In this lesson the class investigates the process of making honey and growing blueberries and how they are linked for Apicoop.
Curriculum Links: KS2 Science, Geography.
Learning Objective: To draw a flowchart to show a process.
Learning Outcome: Children have investigated the process of making honey and growing blueberries and how they are connected. Children have also understood the links between Apicoop producers in Chile and consumers in the UK.
(N.B.This activity has been divided into three parts so it can be delivered over three separate lessons if needs be.)
Starter: Apicoop provides Fairtrade honey and dried blueberries to Traidcraft. They’ve been working with the organisation for over 18 years and are the biggest beekeeping co-operative in Chile with a large membership. Using the Apicoop Producer Group Profile discuss the services that Apicoop provides for its members. How does Fairtrade help the beekeepers?

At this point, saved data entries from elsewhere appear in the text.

- a-Y₄₇Hf₁₆Te₃₇: ML-r²SCAN (remark: a learned potential made the glass) DC dielectric constant 17.9
- amorphous 83.5Y₂O₃·16.5HfO₂: ML-r²SCAN (remark: a learned potential made the glass) DC dielectric constant 18.6
- a-B₀.₄₁Si₀.₄₁Hf₀.₁₈O₀.₇₁₈N₀.₇₁₈: ML-r²SCAN (remark: a learned potential made the glass) DC dielectric constant 7.8
- a-Ge₃₁As₇Se₅₅S₇: ML-r²SCAN (remark: a learned potential made the glass) DC dielectric constant 9.5
- amorphous 62Ta₂O₅·34Al₂O₃·4Bi₂O₃: ML-r²SCAN (remark: a learned potential made the glass) DC dielectric constant 14.1
- amorphous Si89Zr6Al5 oxide: ML-r²SCAN (remark: a learned potential made the glass) DC dielectric constant 4.26
- a-Ag₆₃Sb₂₂S₁₅: ML-r²SCAN (remark: a learned potential made the glass) DC dielectric constant 24.3
- amorphous 70.8TiO₂·25WO₃·4.2Bi₂O₃: ML-r²SCAN (remark: a learned potential made the glass) DC dielectric constant 24.3
- amorphous 52SnO₂·43MgO·5ZnO: ML-r²SCAN (remark: a learned potential made the glass) DC dielectric constant 13.2
- Si–La–O–N glass (22 at.% Si, 19.5 at.% La, 28.6 at.% O and 29.8 at.% N): ML-r²SCAN (remark: a learned potential made the glass) DC dielectric constant 17.8
- a-Zr₂₅Sb₃₃Se₄₂: ML-r²SCAN (remark: a learned potential made the glass) DC dielectric constant 27.2
- amorphous 64.9TiO₂·23La₂O₃·12.2B₂O₃: ML-r²SCAN (remark: a learned potential made the glass) DC dielectric constant 21.8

Main Activity: What does the class know about bees? What do they look like? What do they do?
Look at the ‘How do bees make honey?’ diagram with the class and go through the different stages of the process of making honey. Explain that all the bees in the hive have a different job. The worker bee has to go out and get the honey and the house bee stores the honey in honey comb.
Pupils copy the diagram.
Explain that bees have an important role to play in the production of blueberries as well. Without bees Apicoop farmers would be unable to grow blueberries at all.

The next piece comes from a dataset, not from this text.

# Estimates from a network trained on simulations for materials that may not exist (not first-principles results)

When PtSr14V (P4/mmm, no. 123) is calculated with ML-r2SCAN, the charge-current spin polarization Pj is -5 %.
We ran ML-r2SCAN on Ta2CuBa3O9 (P-3m1, no. 164) and found that its r2SCAN Eg w/o SOC is 0.99 eV.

# Machine-learning estimates for possibly hypothetical materials (not simulated directly)

- orthorhombic Zn6CaSO6 (Pmn2_1): ML-DFT-r2SCAN total IR intensity 7072 km/mol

Look at the ‘How do blueberries grow?’ diagram with the class and focus on the role of bees in the germination process. What do they do? What would happen if bees didn’t suck nectar out of the blueberry bushes?
Pupils copy the diagram.
Ask the class to explain the connection between bees and blueberries. How do they help each other? (The blueberries provide nectar for the bees to make honey from and the bees pollinate the blueberry bushes)
Pupils draw a new diagram which illustrates the connections between them.
Chino Henriques is the General Manager of Apicoop. Look at how he describes the way in which Apicoop bees and blueberries are connected:
“The bees pollinating the blueberries are also supplying the honey. It’s like a “Fairtrade” eco system!”
Discuss what Chino says with the class. What do they think he means? What is Fairtrade?
Plenary: On the white board draw a picture of a consumer in the UK opposite a Chilean beekeeper. What connections does Fairtrade create between them? How does one side help the other?
Pupils draw a diagram which illustrates the connections between them.
More able groups could go on to explore the reproduction process in flowering plants and draw diagrams identifying the stem, ovules, pistil, stigma, style, sepal and petals or undertake a research project investigating why honey bees are under threat, the possible implications for Apicoop farmers and what we can do about it.